Thursday, April 12, 2012

Film Review: Miss Bala

Miss Bala, the fourth feature from Mexican New Waver Gerardo Naranjo, starts out with a young woman - we are told she is just nineteen - trying out, or at least trying to try out for a spot in the Miss Baja California pageant, which is a preliminary round of the eventual Miss Mexico crown.  Whether this young woman - Laura Guerrero is her name and she is played, quite superbly by the way, by Stephanie Sigman in just her second film role - wants the glory and glamour of a beauty pageant title or whether she just wants an escape from her dead end world of abject poverty, becomes null and void once, as they say, the shit hits the fan. 

After gangsters hit a nightclub where Laura is, killing many of the revelers, she becomes forcibly embroiled in the world of drug and gun trafficking.  It is from here on in that Naranjo's film becomes a throbbing, beating, methodical work of harrowing fiction that is, sad to say, ripped from the tragic headlines that constitute the way of life in many Mexican border towns today.  The screenplay is a more than loose adaption of a real life case of a former beauty queen who fell in with a gang of criminals.   With the director's straight-forward, almost procedural, workmanlike cadence, and Ms. Sigman's equally up-to-the-task dead-eyed performance of a girl lost in an ugly world, we the viewers seem like we too are trapped in this insidious and dangerous world.  Never letting up in the rigorous and relentless forward motion of the narrative - battering this violent world into our heads like an unstoppable hammer to the back of the head - Miss Bala is both shocking in its portrayal of this deadening world of killers and terrorists and corrupt officials and a cinematic wonder as well.

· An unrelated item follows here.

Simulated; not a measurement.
{"property": "core-level binding energies and their shifts (XPS)", "surface": "Ru(0001), with a quarter layer of O in hcp hollows (2×2)", "species": "Si2Cl6 (hexachlorodisilane), after a reaction on the surface. It is split into Cl4Si2 (bonded to the surface's O and Ru) and 2 × Cl (bonded to the surface's Ru). Within the adsorbate 2 Si–Cl bonds opened. Within the slab 1 Ru–O bond opened.", "structure_from": "r²SCAN+rVV10 in our DFT code relaxed it, after a search with a learned potential. That search was for the whole adsorbate and met this product on the way, so other products may lie lower, and the barrier to it wasn't calculated. In that functional it lies at -4.05 eV from the clean slab and the free adsorbate.", "series": ["Core levels of the products of the adsorption of Si2Cl6 on metals with adsorbed O, changing the metal, with its usual cover of O", "Core levels of the products of the adsorption of Si2Cl6 on the metals, nitrides and oxides that meet in selective deposition, changing the surface", "Core levels of the products of the adsorption of Si2Cl6 on Ru(0001), changing how the surface is ended"], "slab": "The slab was cut from the bulk crystal, with 4 atomic layers. The lowest 2 are held at the bulk's places. Here its cell has 64 Ru, 4 O, 2 Si and 6 Cl in all, on 1.01 nm², which makes 0.99 of the added species per nm².", "definition": "A binding energy is the energy that takes one electron out of that atom's core shell, with the other electrons relaxed and the nuclei held, as in the main line of an X-ray photoelectron spectrum (XPS). It counts from the Fermi level. For a shift from a gas, the clean face's work function is added. A shift is this line less the other, so that a positive one is a higher binding energy. Its initial-state part is the change in the depth of the shell's Kohn–Sham level without a hole, and its final-state part is the rest, which is negative where the hole is better screened. Satellites, multiplets and vibrations are left out.", "method": "Plane-wave PAW DFT in VASP 6.6.1, in r²SCAN, RPBE and PBEsol, all on that one structure, with a cutoff of 450 eV, real-space projectors, Gaussian smearing of 0.15 eV, a shifted 3×3 mesh, and the Coulomb kernel cut off across the vacuum. The PAW files are Ru, O, Si_GW and Cl_GW. Each energy is the difference of two self-consistent total energies, with and without the hole (ΔSCF). The hole is spherical and has no spin, and the rest of the core is frozen. The runs have no spin. The electron goes to the Fermi level. Our own classical correction, for a charge and its mirror image with the calculated dipole, takes out the repulsion of the hole's periodic images. Charges are Bader's, from critic2, and count the hole's own. They're only a rough guide to a shift, since a hole makes its atom's basin swell, and the border between two atoms of one element moves easily. So a species' gain of Bader electrons overstates what the hole draws from the slab, most of all where its atom is bonded to the surface. A bond here is a distance within about 0.4 Å of the sum of two covalent radii.", "scale": "The calculation gives only differences, so each functional is made to match one measured line of each element, which no shift depends on: Si 2p3/2 at 107.1 eV in SiH4 gas (our estimate from the 107.3 eV that Ozaki et al., 2016 give for Si 2p, which we take for the doublet's centre); Cl 2p3/2 at 207.39 eV in HCl gas (as given by Beach, 1985); Ru 3d5/2 at 280 eV from the Fermi level in ruthenium (as given by the X-Ray Data Booklet); O 1s at 539.9 eV in H2O gas (as given by Ozaki et al., 2016).", "known_errors": "Our lab check was on faces of metals, clean and with atoms or small molecules. r²SCAN missed 19 measured shifts of the substrate's own top atoms by 0.07 eV on average, or 20% of their mean size (RPBE by 0.06 eV and PBEsol by 0.06 eV), and by 0.1 at most, and had the right sign in 15 of the 15 of 0.2 eV or more. It missed 34 binding energies by 0.20 eV on average, or 0.05% (RPBE by 0.26 eV and PBEsol by 0.27 eV), and by 0.7 at most. In a change of those from one species or surface to another it missed by 0.29 eV, or 23% of the changes' mean size. That met our own marks. It had no case like this one, with such a species on this sort of substrate, so these values' errors may be larger. In the tests by which we chose the PAW files, r²SCAN's shifts between molecules differed on average from those of all-electron PySCF, whose whole core relaxes, by 0.06 eV for Si (2%; 6 molecules; 0.06 eV in the final-state part alone), 0.05 eV for Cl (2%; 7 molecules; 0.02 eV in the final-state part alone), 0.32 eV for Ru (5%; 3 molecules; 0.07 eV in the final-state part alone) and 0.09 eV for O (6%; 8 molecules; 0.04 eV in the final-state part alone). In tests on Al, Cu or Ru, a line moved by 0.02 eV on average and 0.07 at most with the holes twice as far apart, at the same coverage (6 holes, in PBEsol); by 0.01 eV on average and 0.02 at most with a finer k-mesh (6 holes, in PBEsol); by 0.04 eV on average and 0.14 at most with a cutoff of 600 eV and exact projectors (6 holes, in r²SCAN). At the top of a tall species the holes' distance moved one by 0.11 eV. No thicker slab of a metal was tested. No shift of a surface species from a free molecule was checked against measurements, and such a one also has the error of the face's vacuum level. The lines are for this coverage, and include the field of the species in the other cells. In three PBEsol tests outside metals, a quarter of the coverage moved a line by 0.14 to 0.37 eV, or 14 to 27% of the species' change to the vacuum level. A line also depends on its structure: bonds 0.02 Å shorter moved one molecule's Hf 4f by 0.22 eV.", "substrate": {"about": "Its own lines are of a hole in a supercell of 96 atoms of the bulk crystal, at the slab's calculated lattice. The scales' crystals have lattices of their own, so even a pure metal's line can differ a little from the one that sets its scale.", "binding_energy_eV": {"Ru 3d5/2": {"r²SCAN": 279.99, "RPBE": 280.0, "PBEsol": 279.99}}, "clean_face's_work_function_eV": {"r²SCAN": 5.21, "RPBE": 5.02, "PBEsol": 5.3}, "work_function_with_the_species_in_r²SCAN_eV": 5.27}, "lines": [{"line": "Si 2p3/2", "atom": "Si1", "which_is": "Si in Cl4Si2, bonded to 2 Cl and Si, and to 2 Ru of the surface", "atoms_like_it_with_itself": 1, "bond_lengths_ang": {"Cl": [2.07, 2.21], "Si": [2.35], "surface Ru": [2.36, 2.67]}, "height_over_the_clean_face's_outermost_heavy_atom_ang": 1.0, "binding_energy_eV": {"r²SCAN": 100.59, "RPBE": 100.59, "PBEsol": 100.65}, "shifts": [{"from": "free Si2Cl6's Si bonded to 3 Cl and Si", "eV": {"r²SCAN": -3.38, "RPBE": -3.34, "PBEsol": -3.1}, "initial-state_part_in_r²SCAN_eV": -0.72, "final-state_part_in_r²SCAN_eV": -2.66}], "in_r²SCAN": {"bader_charge_without_and_with_the_hole_e": [1.55, 0.41], "species'_gain_of_bader_electrons_with_the_hole": 1.15, "correction_for_the_hole's_images_already_included_eV": -0.01}}, {"line": "Cl 2p3/2", "atom": "Cl2", "which_is": "Cl, bonded to 3 Ru of the surface", "atoms_like_it_with_itself": 2, "bond_lengths_ang": {"surface Ru": [2.44, 2.48, 2.57]}, "height_over_the_clean_face's_outermost_heavy_atom_ang": 0.8, "binding_energy_eV": {"r²SCAN": 198.53, "RPBE": 198.61, "PBEsol": 198.69}, "shifts": [{"from": "free Si2Cl6's Cl bonded to Si", "eV": {"r²SCAN": -2.72, "RPBE": -2.7, "PBEsol": -2.43}, "initial-state_part_in_r²SCAN_eV": 0.45, "final-state_part_in_r²SCAN_eV": -3.17}], "in_r²SCAN": {"bader_charge_without_and_with_the_hole_e": [-0.42, 0.01], "species'_gain_of_bader_electrons_with_the_hole": 0.65, "range_of_the_like_atoms'_initial-state_shifts_from_this_one_eV": [0.0, 0.08], "correction_for_the_hole's_images_already_included_eV": 0.0}}, {"line": "Si 2p3/2", "atom": "Si3", "which_is": "Si in Cl4Si2, bonded to 2 Cl and Si, and to O of the surface", "atoms_like_it_with_itself": 1, "bond_lengths_ang": {"Cl": [2.04, 2.13], "Si": [2.35], "surface O": [1.62]}, "height_over_the_clean_face's_outermost_heavy_atom_ang": 1.6, "binding_energy_eV": {"r²SCAN": 101.4, "RPBE": 101.31, "PBEsol": 101.33}, "shifts": [{"from": "free Si2Cl6's Si bonded to 3 Cl and Si", "eV": {"r²SCAN": -2.57, "RPBE": -2.62, "PBEsol": -2.41}, "initial-state_part_in_r²SCAN_eV": -0.36, "final-state_part_in_r²SCAN_eV": -2.21}], "in_r²SCAN": {"bader_charge_without_and_with_the_hole_e": [2.04, 1.5], "species'_gain_of_bader_electrons_with_the_hole": 0.87, "correction_for_the_hole's_images_already_included_eV": -0.02}}, {"line": "Cl 2p3/2", "atom": "Cl4", "which_is": "Cl in Cl4Si2, bonded to Si, and to Ru of the surface", "atoms_like_it_with_itself": 1, "bond_lengths_ang": {"Si": [2.21], "surface Ru": [2.53]}, "height_over_the_clean_face's_outermost_heavy_atom_ang": 1.3, "binding_energy_eV": {"r²SCAN": 198.85, "RPBE": 198.87, "PBEsol": 198.91}, "shifts": [{"from": "free Si2Cl6's Cl bonded to Si", "eV": {"r²SCAN": -2.4, "RPBE": -2.44, "PBEsol": -2.21}, "initial-state_part_in_r²SCAN_eV": 0.32, "final-state_part_in_r²SCAN_eV": -2.72}], "in_r²SCAN": {"bader_charge_without_and_with_the_hole_e": [-0.64, -0.06], "species'_gain_of_bader_electrons_with_the_hole": 0.7, "correction_for_the_hole's_images_already_included_eV": -0.01}}, {"line": "Cl 2p3/2", "atom": "Cl5", "which_is": "Cl in Cl4Si2, bonded to Si, and to Ru of the surface", "atoms_like_it_with_itself": 1, "bond_lengths_ang": {"Si": [2.13], "surface Ru": [2.55]}, "height_over_the_clean_face's_outermost_heavy_atom_ang": 1.3, "binding_energy_eV": {"r²SCAN": 199.51, "RPBE": 199.49, "PBEsol": 199.5}, "shifts": [{"from": "free Si2Cl6's Cl bonded to Si", "eV": {"r²SCAN": -1.74, "RPBE": -1.82, "PBEsol": -1.62}, "initial-state_part_in_r²SCAN_eV": 0.71, "final-state_part_in_r²SCAN_eV": -2.45}], "in_r²SCAN": {"bader_charge_without_and_with_the_hole_e": [-0.68, -0.08], "species'_gain_of_bader_electrons_with_the_hole": 0.59, "correction_for_the_hole's_images_already_included_eV": -0.02}}, {"line": "Cl 2p3/2", "atom": "Cl6", "which_is": "Cl in Cl4Si2, bonded to Si", "atoms_like_it_with_itself": 2, "bond_lengths_ang": {"Si": [2.07]}, "height_over_the_clean_face's_outermost_heavy_atom_ang": 2.6, "binding_energy_eV": {"r²SCAN": 198.73, "RPBE": 198.75, "PBEsol": 198.76}, "shifts": [{"from": "free Si2Cl6's Cl bonded to Si", "eV": {"r²SCAN": -2.52, "RPBE": -2.56, "PBEsol": -2.36}, "initial-state_part_in_r²SCAN_eV": -0.37, "final-state_part_in_r²SCAN_eV": -2.15}], "in_r²SCAN": {"bader_charge_without_and_with_the_hole_e": [-0.73, -0.05], "species'_gain_of_bader_electrons_with_the_hole": 0.78, "range_of_the_like_atoms'_initial-state_shifts_from_this_one_eV": [0.0, 0.32], "correction_for_the_hole's_images_already_included_eV": -0.06}}, {"line": "Ru 3d5/2", "atom": "Ru7", "which_is": "surface Ru bonded to O and 9 Ru, and to Cl of the species", "atoms_like_it_with_itself": 4, "bond_lengths_ang": {"O": [2.0], "Ru": "2.57 to 2.86", "species Cl": [2.48]}, "height_over_the_clean_face's_outermost_heavy_atom_ang": -1.1, "binding_energy_eV": {"r²SCAN": 280.19, "RPBE": 280.18, "PBEsol": 280.19}, "shifts": [{"from": "the substrate's own line", "eV": {"r²SCAN": 0.2, "RPBE": 0.18, "PBEsol": 0.2}, "initial-state_part_in_r²SCAN_eV": 0.26, "final-state_part_in_r²SCAN_eV": -0.06}], "in_r²SCAN": {"bader_charge_without_and_with_the_hole_e": [0.36, 0.04], "correction_for_the_hole's_images_already_included_eV": 0.0}}, {"line": "O 1s", "atom": "O8", "which_is": "surface O bonded to 2 Ru, and to Si of the species", "atoms_like_it_with_itself": 1, "bond_lengths_ang": {"Ru": [2.11, 2.3], "species Si": [1.62]}, "height_over_the_clean_face's_outermost_heavy_atom_ang": 0.5, "binding_energy_eV": {"r²SCAN": 530.54, "RPBE": 530.53, "PBEsol": 530.73}, "in_r²SCAN": {"bader_charge_without_and_with_the_hole_e": [-1.35, -0.88], "correction_for_the_hole's_images_already_included_eV": -0.01}}, {"line": "Ru 3d5/2", "atom": "Ru9", "which_is": "surface Ru bonded to 9 Ru, and to Cl of the species", "atoms_like_it_with_itself": 4, "bond_lengths_ang": {"Ru": "2.58 to 2.72", "species Cl": [2.53]}, "height_over_the_clean_face's_outermost_heavy_atom_ang": -1.2, "binding_energy_eV": {"r²SCAN": 279.65, "RPBE": 279.68, "PBEsol": 279.71}, "shifts": [{"from": "the substrate's own line", "eV": {"r²SCAN": -0.35, "RPBE": -0.32, "PBEsol": -0.29}, "initial-state_part_in_r²SCAN_eV": -0.3, "final-state_part_in_r²SCAN_eV": -0.05}], "in_r²SCAN": {"bader_charge_without_and_with_the_hole_e": [0.11, -0.18], "range_of_the_like_atoms'_initial-state_shifts_from_this_one_eV": [-0.09, 0.18], "correction_for_the_hole's_images_already_included_eV": 0.0}}, {"line": "Ru 3d5/2", "atom": "Ru10", "which_is": "surface Ru bonded to O and 9 Ru, and to Si of the species", "atoms_like_it_with_itself": 2, "bond_lengths_ang": {"O": [2.3], "Ru": "2.58 to 2.71", "species Si": [2.67]}, "height_over_the_clean_face's_outermost_heavy_atom_ang": -1.2, "binding_energy_eV": {"r²SCAN": 279.74, "RPBE": 279.76, "PBEsol": 279.77}, "shifts": [{"from": "the substrate's own line", "eV": {"r²SCAN": -0.26, "RPBE": -0.23, "PBEsol": -0.22}, "initial-state_part_in_r²SCAN_eV": -0.22, "final-state_part_in_r²SCAN_eV": -0.04}], "in_r²SCAN": {"bader_charge_without_and_with_the_hole_e": [0.06, -0.23], "range_of_the_like_atoms'_initial-state_shifts_from_this_one_eV": [0.0, 0.19], "correction_for_the_hole's_images_already_included_eV": 0.0}}], "agreement_of_the_functionals": {"shifts_whose_sign_they_agree_on": 9, "shifts_whose_sign_they_disagree_on": 0, "their_mean_span": "0.17 eV, or 9% of the shifts' mean size"}, "clean_face's_top_atoms'_binding_energies_in_r²SCAN_eV": ["O bonded to 3 Ru, 0.0 Å deep: 530.12", "Ru bonded to O and 9 Ru, 1.1 Å deep: 280.10", "Ru bonded to 9 Ru, 1.2 Å deep: 279.49", "Ru bonded to 12 Ru, 3.2 Å deep: 280.20"], "structure": {"about": "In Å, with z along the outward normal. The atoms with lines are numbered, and the rest of the species and the slab's nearest atoms follow.", "cell_ang": [[10.788, 0.0, 0.0], [-5.394, 9.343, 0.0], [0.0, 0.0, 21.0]], "atoms": ["Si1 0.00 0.00 0.00", "Cl2 -5.91 0.54 -0.17", "Si3 0.85 2.10 0.61", "Cl4 1.92 -1.05 0.35", "Cl5 -0.58 3.66 0.36", "Cl6 -1.17 -0.55 1.62", "Ru7 -5.97 -0.97 -2.13", "O8 1.99 2.39 -0.50", "Ru9 2.13 -1.03 -2.17", "Ru10 0.81 1.33 -2.17", "Cl 1.54 2.31 2.51", "Cl -3.28 -2.53 -0.19", "O -6.05 -2.64 -1.03", "Ru 2.15 3.64 -2.19", "Ru -0.55 -0.97 -2.08", "Ru -4.64 1.27 -2.12", "Ru -4.54 -3.42 -2.11", "Ru -3.24 -1.07 -2.19", "Ru -1.95 -3.42 -2.10", "Ru 3.52 1.30 -2.21", "Ru -0.55 3.62 -2.19", "Ru 3.50 -0.27 -4.23", "Ru 2.15 2.07 -4.25", "Ru -4.62 -0.26 -4.21", "Ru 0.77 -0.26 -4.22", "Ru -0.56 2.04 -4.23", "Ru -8.64 -2.62 -4.21", "Ru -1.85 1.25 -2.14", "Ru -5.95 -2.61 -4.24", "Ru 0.89 -3.45 -2.15", "Ru -7.41 -3.44 -2.16", "O -0.46 -2.69 -0.99", "O -3.20 2.10 -0.99", "Ru 4.82 3.63 -2.23"]}, "run_times": ["the ground state of a slab in VASP, in PBEsol and then RPBE and then r²SCAN (76 atoms): 2,303 s on 16 vCPUs (AMD EPYC).", "a core hole of a slab in VASP, in PBEsol and then RPBE and then r²SCAN, 10 runs (76 atoms): 1,264 to 2,649 s each on 16 vCPUs (AMD EPYC, Intel Xeon)."]}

We are never given any more information than Laura is given in her world of cat and mouse (or more aptly cat and rat) so we the audience, unlike in other films, have no secret knowledge of what is going on or why it is happening, and therefore we the audience become part of the story and we the audience feel the pain, the suffering, the fear that is going on in Laura's own head.  This is in no little part due to the performance of Ms. Sigman.   The young actor - she was twenty-four at the time of filming - gives a performance that transforms her character from a bright-eyed hopeful girl into a stone-faced victim of violence that knows no recourse but to keep her eyes pressed forward and try to persevere no matter what the cost to her soul.  The film, and the performance, are powerfully stoic creatures that defy genre and typical three act narrative, and in being so perhaps are not for the casual film watcher, but for those daring souls, those of a more cinephiliac beat, Miss Bala is an intense and quite harrowing journey that will surely be worth your time.